Realtime chat with WebSockets, rooms, and presence

Realtime is the feature that separates 'I built CRUD' from 'I built systems'. WebSockets force you to think about presence, backpressure, fan-out, and message ordering — every one of which is an interview question.

Resume bullet (when finished)

Built a multi-room realtime chat backend in FastAPI + Redis pub/sub, supporting presence, typing indicators, message history, and 500 concurrent WebSocket connections on a single 1-CPU container.

Locked tech stack

No "choose your language" — analysis paralysis kills completion. Follow the stack to the letter on your first build.

Python 3.12FastAPIWebSocketsRedis pub/subPostgreSQLasyncio

Milestones (6 · ~23h)

  1. M1~3h

    WebSocket echo + auth

    `/ws/{room}` accepts WebSocket, validates JWT in query string, echoes messages.

    CHECK BEFORE MOVING ON:

    • Why JWT in query, not header?
    • What's wrong with persistent unauth'd connections?
    $ git commit -m "feat(ws): echo endpoint with JWT auth"
  2. M2~3h

    Multi-room broadcast

    Messages to one client fan out to everyone in the same room via in-memory dict.

    CHECK BEFORE MOVING ON:

    • What's the fan-out cost as N rooms × M users grows?
    • Where does in-memory fall apart?
    $ git commit -m "feat(ws): multi-room broadcast (in-memory)"
  3. M3~5h

    Redis pub/sub for multi-node

    Replace in-memory fan-out with Redis pub/sub so two API pods can share rooms.

    CHECK BEFORE MOVING ON:

    • What does pub/sub guarantee — and not?
    • Why pub/sub here and not Redis Streams?
    $ git commit -m "feat(ws): Redis pub/sub fan-out"
  4. M4~4h

    Persistent history + paging

    Messages saved to Postgres. `GET /rooms/{id}/messages?before=<cursor>` returns the last 50.

    CHECK BEFORE MOVING ON:

    • Why cursor pagination, not offset?
    • What's the right index on the messages table?
    $ git commit -m "feat: persistent history with cursor paging"
  5. M5~4h

    Presence + typing

    Online users heartbeat every 10s, expire after 30s.

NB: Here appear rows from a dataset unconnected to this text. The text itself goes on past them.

| --- | --- | --- | --- | --- | --- | --- |
| 1 | 1.1149 | 0.9222 | 1.0185 | −237.6 | +42.3 | −195.3 |
| 2 | 0.8913 | 0.8023 | 0.8468 | −409.3 | +161.8 | −247.5 |
| 3 | 1.0651 | 0.8791 | 0.9721 | −284.0 | +105.9 | −178.1 |

The mean shift of the gap is −310.3 meV, with a standard error of 51.3 meV over the 3 patterns.

### The small supercell, of 32 atoms

At rest its 268 electrons fill 134 bands. VASP's settings, its cycles and its levels round the gap were:

```
ENCUT = 500
EDIFF = 9.6e-06
NBANDS = 163
ISMEAR = 0
SIGMA = 0.02
METAGGA = R2SCAN
LUSE_VDW = True
BPARAM = 11.95
CPARAM = 0.0093
ISYM = -1
```

```
       N       E                     dE             d eps       ncg     rms          rms(c)
DAV:   1    -0.686894799375E+03   -0.68689E+03   -0.44337E+01   984   0.336E+01    0.280E+01
DAV:   2    -0.684018851664E+03    0.28759E+01   -0.17694E+01   880   0.175E+01    0.286E+01
DAV:   3    -0.684030974420E+03   -0.12123E-01   -0.22048E+00   784   0.400E+00    0.256E+01
DAV:   4    -0.684985889117E+03   -0.95491E+00   -0.20182E+00  1040   0.611E+00    0.142E+01
DAV:   5    -0.684093016775E+03    0.89287E+00   -0.18614E+00   752   0.400E+00    0.913E+00
DAV:   6    -0.684065529399E+03    0.27487E-01   -0.72220E-01   888   0.269E+00    0.492E+00
DAV:   7    -0.684031681257E+03    0.33848E-01   -0.11325E-01   888   0.108E+00    0.398E+00
DAV:   8    -0.684037644832E+03   -0.59636E-02   -0.35809E-02   880   0.588E-01    0.237E+00
DAV:   9    -0.684030416204E+03    0.72286E-02   -0.27601E-02  1024   0.691E-01    0.215E+00
DAV:  10    -0.684028675139E+03    0.17411E-02   -0.12254E-02   944   0.453E-01    0.178E+00
DAV:  11    -0.684028697219E+03   -0.22080E-04   -0.18702E-03   856   0.152E-01    0.386E-01
DAV:  12    -0.684028597957E+03    0.99262E-04   -0.24085E-04   736   0.770E-02    0.223E-01
DAV:  13    -0.684028567608E+03    0.30349E-04   -0.21285E-04   680   0.447E-02    0.406E-01
DAV:  14    -0.684028553101E+03    0.14507E-04   -0.11455E-04   816   0.418E-02    0.212E-01
DAV:  15    -0.684028539725E+03    0.13376E-04   -0.25140E-05   496   0.228E-02    0.955E-02
DAV:  16    -0.684028532844E+03    0.68815E-05   -0.71144E-06   400   0.187E-02
   1 F= -.68402853E+03 E0= -.68402853E+03  d E =-.155863E-59
```

```
 k-point     2 :       0.0000   -0.5000   -0.5000
  band No.  band energies     occupation
    129       2.0370      2.00000
    130       2.0804      2.00000
    131       2.7633      2.00000
    132       2.9185      2.00000
    133       2.9385      2.00000
    134       3.1772      2.00000
    135       4.4350      0.00000
    136       4.8115      0.00000
    137       4.8874      0.00000
    138       4.9977      0.00000
    139       5.0125      0.00000
    140       5.0286      0.00000
```

In the supercell's zone the valence edge lies at (0, −0.5, −0.5), and the conduction edge at (0, −0.5, −0.5). The gap at rest is 4.4350 − 3.1772 = 1.2578 eV, the energy is −684.0285 eV, and the root mean square force 0.009 eV/Å.

Vibrations mix levels that are closer than a phonon's energy, which here reaches 54 meV. So each edge is followed as the mean of a group of levels, cut off at the widest spacing that starts within 54 meV of the edge and ends beyond 35 meV. That is one level for the valence edge, at 3.1772 eV, and one level for the conduction edge, at 4.4350 eV. Their separation at rest is 1.2578 eV, and its change is taken as the gap's shift.

#### Small supercell at 300 K

Pattern 1, forward: 14 cycles, energy −682.6095 eV, root mean square force 0.560 eV/Å.

```
 k-point     2 :       0.0000   -0.5000   -0.5000
  band No.  band energies     occupation
    129       2.0581      2.00000
    130       2.2377      2.00000
    131       2.7062      2.00000
    132       2.8386      2.00000
    133       2.9849      2.00000
    134       3.2503      2.00000
    135       4.4147      0.00000
    136       4.8003      0.00000
    137       4.8661      0.00000
    138       4.9273      0.00000
    139       5.0478      0.00000
    140       5.0594      0.00000
```

Pattern 1, reversed: 12 cycles, energy −682.2243 eV, root mean square force 0.618 eV/Å.

```
 k-point     2 :       0.0000   -0.5000   -0.5000
  band No.  band energies     occupation
    129       2.0101      2.00000
    130       2.1838      2.00000
    131       2.7537      2.00000
    132       2.8024      2.00000
    133       2.9696      2.00000
    134       3.0473      2.00000
    135       4.3667      0.00000
    136       4.6429      0.00000
    137       4.6945      0.00000
    138       4.8363      0.00000
    139       4.8674      0.00000
    140       4.9167      0.00000
```

Pattern 2, forward: 12 cycles, energy −682.1095 eV, root mean square force 0.626 eV/Å.

```
 k-point     2 :       0.0000   -0.5000   -0.5000
  band No.  band energies     occupation
    129       1.9769      2.00000
    130       2.1858      2.00000
    131       2.6056      2.00000
    132       2.7701      2.00000
    133       2.9000      2.00000
    134       3.0046      2.00000
    135       4.3187      0.00000
    136       4.4497      0.00000
    137       4.5872      0.00000
    138       4.7791      0.00000
    139       4.8370      0.00000
    140       4.8867      0.00000
```

Pattern 2, reversed: 12 cycles, energy −682.5463 eV, root mean square force 0.515 eV/Å.

```
 k-point     2 :       0.0000   -0.5000   -0.5000
  band No.  band energies     occupation
    129       2.1109      2.00000
    130       2.2884      2.00000
    131       2.7928      2.00000
    132       2.8949      2.00000
    133       2.9581      2.00000
    134       3.2942      2.00000
    135       4.4215      0.00000
    136       4.7262      0.00000
    137       4.8583      0.00000
    138       4.9248      0.00000
    139       4.9840      0.00000
    140       5.0194      0.00000
```

| Pattern | Separation, forward (eV) | Reversed (eV) | Their mean (eV) | Less that at rest (meV) | Valence edge's shift (meV) | Conduction edge's shift (meV) |
| --- | --- | --- | --- | --- | --- | --- |
| 1 | 1.1644 | 1.3194 | 1.2419 | −15.9 | −28.4 | −44.3 |
| 2 | 1.3141 | 1.1273 | 1.2207 | −37.1 | −27.8 | −64.9 |

The mean shift of the gap is −26.5 meV, with a standard error of 10.6 meV over the 2 patterns.

### Wider groups of levels

Displacements also make the edge's levels repel those a little further out. That narrows the gap in the real crystal too, but a supercell holds only a few of those levels, and one that happens to lie close can push far too hard. In a flat band the outermost level is also just that of the site which the displacements favour most. The mean of a wider group, cut off at the widest spacing between 0.15 and 0.35 eV from the edge, has none of these effects among its own levels, real or not, though it keeps those with deeper ones, and may take in other bands that move differently. Its difference from the edge's own shift is counted as an error. In the main supercell the wide groups have 3 and 1 of the valence and conduction levels, whose means lie 1.3210 eV apart at rest. In the small supercell the wide groups have 1 and 1 of the valence and conduction levels, whose means lie 1.2578 eV apart at rest.

| Rb107 | 3.64 | 3.21 −0.88 −1.46 | 0.09 |
| Tl119 | 4.37 | −2.82 −2.38 2.35 | 0.34 |
| O12 | 4.50 | 2.45 1.02 −3.64 | 0.68 |
| O44 | 5.24 | −3.26 0.05 4.11 | 0.40 |
| O5 | 5.43 | 0.70 1.26 5.23 | 0.35 |
| P75 | 5.81 | 2.84 0.70 −5.02 | 0.43 |
| O39 | 5.90 | 2.47 −0.83 −5.29 | 0.32 |
| O8 | 6.97 | 4.31 0.92 −5.41 | 0.78 |

These pairs are much closer than any of their kind in the perfect crystal: Tl–P at 2.62 Å.

VASP's levels round the last filled one were these, in eV.

```
 k-point     1 :       0.2300    0.2700   -0.2500
  band No.  band energies     occupation
    375      -0.3697      2.00000
    376      -0.2671      2.00000
    377      -0.1931      2.00000
    378      -0.1417      2.00000
    379      -0.0220      2.00000
    380       0.0980      2.00000
    381       1.9380      0.00000
    382       4.7873      0.00000
    383       5.0588      0.00000
    384       5.3148      0.00000
    385       5.4962      0.00000
    386       5.5786      0.00000
```

The mean potential at the atoms differs from the perfect cell's so that +0.072 eV is added to each, and the perfect cell's highest filled level, −0.106 eV, is taken away. The shares are from VASP's projections on the atoms.

| Band | Level (eV) | Filling | Atoms spanned | Largest shares |
|---|---|---|---|---|
| 379 | 0.16 | 1.00 | 8.4 | Tl114 29%, O20 9%, O28 8% |
| 380 | 0.28 | 1.00 | 5.8 | Tl115 36%, O70 11%, O29 10% |
| 381 | 2.12 | 0.00 | 4.8 | Tl112 38%, P82 21%, O8 10% |
| 382 | 4.96 | 0.00 | 3.8 | Tl118 50%, Rb108 5%, O55 5% |
| 383 | 5.24 | 0.00 | 6.8 | Tl112 36%, P82 6%, O7 5% |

Typing events use a separate channel with TTL.

    CHECK BEFORE MOVING ON:

    • Why heartbeats vs server-side detection?
    • What can go wrong if typing events are persisted?
    $ git commit -m "feat: presence + typing indicators"
  6. M6~4h

    Load test + observability

    500 concurrent connections sustained on 1-CPU. Prometheus tracks open conns, broadcast lag, dropped messages.

    CHECK BEFORE MOVING ON:

    • Why is broadcast lag the right SLO?
    • What does p99 of zero typically mean?
    $ git commit -m "ops: load test + Prometheus metrics"

60-second demo storyboard

What you say in the recruiter screen when they ask "tell me about your latest project." Practice it out loud.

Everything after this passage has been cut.